If time did exist, then the universe would be self-contained in respect to it. Self-contained time just means that universe experiences it's own unique time. One consequence of quantum mechanics that some physicists look into is parallel universe theory. In these universes, the meaning of self-contained time becomes important. To have so many universes, it would not make sense to say they were all ticking off the same proverbial clock. Time has been argued however to make more sense in a parallel universe picture.
So, as we have seen, time is not linear and it is not necesserily a real quantity. Nor does it necesserily have to exist outside of perception. It may be purely a subjective phenomenon. We have also seen that time may not even exist in the universe at large and how time is a series of starts and stops in quantum mechanics so there was no flow to time either. Now we are going to ask if there is a symmetry in time which physicists call the ''Collapse.''
The Specious Present
The Specious Present is the phenomenon of local perception, the tagging of the evolution of events associated always to the present moment. Indeed, it seems evident that we human beings are inexorably stuck in this drift we call present time, but the strange illusion of past and future still persists in the psychology of the human being. It is psychological because of the identification it has been classed under.
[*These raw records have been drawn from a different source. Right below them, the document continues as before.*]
# Surrogate-model predictions for known or invented materials (not calculations)

Q: What does ML-DFT-r2SCAN give for Al5NbZn4 (P4/mmm, tetragonal)?
A: The mean ε2 over 800–2500 nm (interband only, no Drude term) is 56.0.

Task: estimate the ML-DFT-r2SCAN result for Ca4GaNi3C4N4 (P-3).
Answer: mean ε2 over 800–2500 nm (interband only, no Drude term) 8.7

Task: estimate the ML-DFT-r2SCAN result for Hg3Tl3S (P2_1/m, monoclinic).
Answer: mean ε2 over 800–2500 nm (interband only, no Drude term) 13.3

Q: What does ML-DFT-r2SCAN give for Ba2Pd3AgGa4 (P-4m2)?
A: The mean ε2 over 800–2500 nm (interband only, no Drude term) is 40.6.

Estimates, from a fitted model

Columns: ML-estimated fundamental band gap [eV]; ML-estimated highest phonon frequency [cm-1]; ML-estimated thermal conductivity κ [W/m·K]
Cs3Lu2In3Te6Se3 = 1.8 220 0.52
H4Pb3Sn0.6C3.4Br4O4 = 3.4 2700 0.80
Ba0.1W0.9Se2 = 1.2 310 7.1
InP0.92Sb0.08 = 1.2 320 16.4
Ta2SiO4 = 1.4 920 5.5
CsTb9(Cd2Te9)2 = 1.2 170 0.90
BaAl4SAs4 = 1.8 440 3.05
Mg2In2Se3Te2 = 2.0 330 1.83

Machine-learning estimates

According to ML-r2SCAN+rVV10, P63/mmc Tb(0001) on R-3m CuGaO2(01-12) (remark: this method failed a lab check) has a work of separation of 2.79 J/m².
According to ML-r2SCAN+rVV10, P-3m1 SrMg2As2(0001) on P42/mnm CrO2(101) (remark: this method failed a lab check) has a work of separation of 1.70 J/m².
At the ML-r2SCAN+rVV10 level, AuSn₄(110) on a CuRhO₂(101̄4) substrate (remark: this method failed a lab check) shows a work of separation of 1.84 J/m².
At the ML-r2SCAN+rVV10 level, BaHCl(001) on a CdZnTe₂(100) [zincblende (110)] substrate, lattice match 3 (remark: this method failed a lab check) shows a work of separation of 0.22 J/m².
At the ML-r2SCAN+rVV10 level, hexagonal Co(101̄1) on a cubic BN(110) substrate (remark: this method failed a lab check) shows a work of separation of 2.16 J/m².
At the ML-r2SCAN+rVV10 level, Co₂Si(100) on a tetragonal BaTiO₃(110) substrate (remark: this method failed a lab check) shows a work of separation of 1.84 J/m².
At the ML-r2SCAN+rVV10 level, TiCoSb(100) on a BaSnO₃(100) substrate (remark: this method failed a lab check) shows a work of separation of 2.25 J/m².
At the ML-r2SCAN+rVV10 level, Pt₂Si(100) on a MoSe₂(0001) substrate (remark: this method failed a lab check) shows a work of separation of 0.72 J/m².
At the ML-r2SCAN+rVV10 level, RbAu(110) on a SrWO₄(001) substrate (remark: this method failed a lab check) shows a work of separation of 0.50 J/m².
At the ML-r2SCAN+rVV10 level, NaBr(100) on a SrMg₂N₂(0001) substrate (remark: this method failed a lab check) shows a work of separation of 0.32 J/m².
At the ML-r2SCAN+rVV10 level, Ti₃AlC(110) on a cubic TaN(100) substrate (remark: this method failed a lab check) shows a work of separation of 3.79 J/m².
At the ML-r2SCAN+rVV10 level, Sr(0001) on a SrMg₂N₂(101̄1) substrate (remark: this method failed a lab check) shows a work of separation of 0.62 J/m².
According to ML-r2SCAN+rVV10, Ta(110) on a ThO₂(111) substrate, lattice match 2 (remark: this method failed a lab check) has a work of separation of 1.61 J/m².
At the ML-r2SCAN+rVV10 level, TiW(111) [bcc (111)] on a TaGe₂(0001) substrate (remark: this method failed a lab check) shows a work of separation of 4.55 J/m².
According to ML-r2SCAN+rVV10, Pm-3m FeRh(100) on P3221 SiO2(01-11) (remark: this method failed a lab check) has a work of separation of 1.84 J/m².
At the ML-r2SCAN+rVV10 level, Au(111) on a Nb₅Te₄(110) substrate (remark: this method failed a lab check) shows a work of separation of 1.17 J/m².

The psychological arrow of time purports to the linear nature of time in the subjective psyche, in other words, we can feel a past before us, and expect a future to happen. It creates the strange concept that somehow thoughts and feelings exist beyond the observer.
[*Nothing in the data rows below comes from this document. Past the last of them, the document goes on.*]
Surrogate-model predictions for materials that may not exist (not simulated directly).

ML-HSE06+SOC predicts that AlP0.8125Sb0.1875/In0.5Al0.4375Ga0.0625As on GaAs(001) (remark: this method failed a lab check) has an electron barrier from the first layer into the second of 0.2 eV.

ML-HSE06+SOC gives InP/In0.5Al0.3125Ga0.1875As on In0.6875Ga0.3125As(001) (remark: this method failed a lab check) an electron barrier from the first layer into the second of 0.0 eV.

ML-HSE06+SOC gives the ZnS₀.₅Te₀.₅–InAs₀.₃₇₅P₀.₆₂₅ heterointerface, pseudomorphic on Ge(110) (remark: this method failed a lab check) an electron barrier from the first layer into the second of -0.8 eV.

ML-HSE06+SOC predicts that the In₀.₉₃₇₅Al₀.₀₆₂₅As₀.₈₇₅Sb₀.₁₂₅–In₀.₅₆₂₅Al₀.₃₁₂₅Ga₀.₁₂₅As₀.₇₅Sb₀.₂₅ heterointerface, pseudomorphic on In₀.₆₂₅Al₀.₃₇₅As(001) (remark: this method failed a lab check) has an electron barrier from the first layer into the second of 0.4 eV.

ML-HSE06+SOC gives the AlSb–In₀.₂₅Al₀.₇₅As₀.₃₇₅Sb₀.₆₂₅ heterointerface, pseudomorphic on InP₀.₈₇₅Sb₀.₁₂₅(001) (remark: this method failed a lab check) an electron barrier from the first layer into the second of 0.1 eV.

ML-HSE06+SOC predicts that the In₀.₀₆₂₅Al₀.₆₂₅Ga₀.₃₁₂₅As–Si₀.₅Ge₀.₅ heterointerface, pseudomorphic on Ge(001) (remark: this method failed a lab check) has an electron barrier from the first layer into the second of -0.5 eV.

ML-HSE06+SOC predicts that the In₀.₁₂₅Ga₀.₈₇₅As₀.₆₂₅P₀.₃₇₅–In₀.₆₂₅Ga₀.₃₇₅P heterointerface, pseudomorphic on GaAs(001) (remark: this method failed a lab check) has an electron barrier from the first layer into the second of 0.0 eV.

ML-HSE06+SOC gives the In₀.₂₅Ga₀.₇₅P–Al₀.₆₂₅Ga₀.₃₇₅As₀.₄₃₇₅Sb₀.₅₆₂₅ heterointerface, pseudomorphic on InAs(001) (remark: this method failed a lab check) an electron barrier from the first layer into the second of 0.7 eV.

ML-HSE06+SOC predicts that In0.9375Ga0.0625As/In0.25Al0.75As0.1875Sb0.8125 on In0.5625Ga0.4375As(110) (remark: this method failed a lab check) has an electron barrier from the first layer into the second of 0.9 eV.

ML-HSE06+SOC gives the Zn₀.₂₅Cd₀.₅Mg₀.₂₅Se–In₀.₀₆₂₅Al₀.₁₈₇₅Ga₀.₇₅As heterointerface, pseudomorphic on InP(110) (remark: this method failed a lab check) an electron barrier from the first layer into the second of -0.1 eV.

ML-HSE06+SOC predicts that the InAs₀.₈₇₅Sb₀.₁₂₅–AlAs₀.₁₂₅Sb₀.₈₇₅ heterointerface, pseudomorphic on InP(001) (remark: this method failed a lab check) has an electron barrier from the first layer into the second of 1.0 eV.

ML-HSE06+SOC predicts that Al0.875Ga0.125Sb/Hg0.3125Mg0.6875Se on GaSb(001) (remark: this method failed a lab check) has an electron barrier from the first layer into the second of -1.0 eV.

ML-HSE06+SOC predicts that the In₀.₆₂₅Ga₀.₃₇₅As₀.₃₇₅P₀.₆₂₅–In₀.₂₅Al₀.₅₆₂₅Ga₀.₁₈₇₅As₀.₅Sb₀.₅ heterointerface, pseudomorphic on In₀.₈₇₅Al₀.₁₂₅As(001) (remark: this method failed a lab check) has an electron barrier from the first layer into the second of 0.7 eV.

ML-HSE06+SOC predicts that the ZnTe–MgS heterointerface, pseudomorphic on GaSb(110) (remark: this method failed a lab check) has an electron barrier from the first layer into the second of -0.4 eV.

ML-HSE06+SOC predicts that the In₀.₃₁₂₅Ga₀.₆₈₇₅As₀.₈₁₂₅Sb₀.₁₈₇₅–Hg₀.₂₅Cd₀.₇₅S heterointerface, pseudomorphic on GaP(001) (remark: this method failed a lab check) has an electron barrier from the first layer into the second of -0.6 eV.

ML-HSE06+SOC predicts that the Hg₀.₅Zn₀.₅S₀.₄₃₇₅Te₀.₅₆₂₅–CdS₀.₁₈₇₅Se₀.₈₁₂₅ heterointerface, pseudomorphic on GaSb(001) (remark: this method failed a lab check) has an electron barrier from the first layer into the second of 0.1 eV.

How does time not flow, we move from the past, present to future, right?
No.
Time cannot move us, it has no flow. If time is a real thing, and not a subjective phenomenon then surely we move through time, not the other way around?
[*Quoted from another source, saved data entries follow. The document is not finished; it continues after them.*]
Learned estimates of DFT results:

ML-DFT (r2SCAN) gives the (100) facet of GaZr2MoN5 (No. 119) a vacuum work function of 3.64 eV.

Crystal & Symmetry & Theory & Highest LO frequency of the IR-active modes [cm^-1] \\
\hline
S2O3F2 & P-1 & ML-r2SCAN and r2SCAN+rVV10 & 1247 \\
Co2ZnSiS4 & Pmn21 & ML-DFT-r2SCAN & 520 \\
IrB6O12 & R-3 & ML-r2SCAN+rVV10 and r2SCAN & 1552 \\
AsInRbTe & C2/c & ML-r2SCAN and r2SCAN+rVV10 & 231 \\
AgC4N3 & Ima2 & ML-r2SCAN and r2SCAN+rVV10 & 2337 \\
Cl6CuPd & P312 & ML-r2SCAN and HSE06 & 360 \\
As9Cs4N2V & P-1 & ML-DFT-r2SCAN & 950 \\
AgSe4YZr & Imma & ML-r2SCAN and r2SCAN+rVV10 & 249 \\
BaNi3Se4 & P-1 & ML-DFT-r2SCAN & 284 \\
Ag2H14PtC8N8F2 & P-1 & ML-DFT-r2SCAN & 3494 \\
C6CoN6Y & P6_3/mmc & ML-DFT-r2SCAN & 2221 \\
MgN2Si & Pna2_1 & ML-DFT-r2SCAN & 1036 \\
BaGa3LaO7 & Cmm2 & ML-DFT-r2SCAN & 813 \\
AgInOSe & Cc & ML-r2SCAN and r2SCAN+rVV10 & 587 \\
Ge7P26Sr8Zn14 & C2/m & ML-r2SCAN and r2SCAN+rVV10 & 414 \\
MgMnO3 & C2221 & ML-r2SCAN+U and HSE06 & 787 \\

There are two main reasons why time does not have an arrow, a directionality or a flow. Serious reasons no less:
1) To define some definate arrow from the past into the future, there needs to be a point in where everything came from to define some direction in space. Direction does not exist in space. Equally there is no center to the universe according to current understanding, every point on the spacetime map would be the center to the universe.
2) Time does not have a flow according to current physics belief.
The last concept I found out was used in a strong arguement against the arrow of time:
http://www.motionmountain.net/download.html
"Time is a concept introduced specially to describe the flow of events around us; it does not itself flow, it describes flow. Time does not advance. Time is neither linear nor cyclic. The idea that time flows is as hindering to understanding nature as is the idea that mirrors Page 71 exchange right and left. The misleading use of the expression ‘flow of time’, propagated first by some flawed Ref. 36 Greek thinkers and then again by Newton, continues. Aristotle (384/3–322 bce), careful to think logically, pointed out its misconception, and many did so after him. Nevertheless, expressions such as ‘time reversal’, the ‘irreversibility of time’, and the much-abused ‘time’s arrow’ are still common. Just read a popular science magazine chosen at random.''
Finally, how can time move us from past, present to future, when by definition the present time is all there is? We don't exist in the past, nor do we exist in the future, we are always stuck in the present moment.
Energy is related to Time and Space
Bernoulli's equation is a representation of the law of "the conservation of energy" which is related by Noether's Theorem to the geometry of time - this basically means that it does not matter when you might conduct an experiment, there is a symmetry of a systems action which should imply a conservation law each time.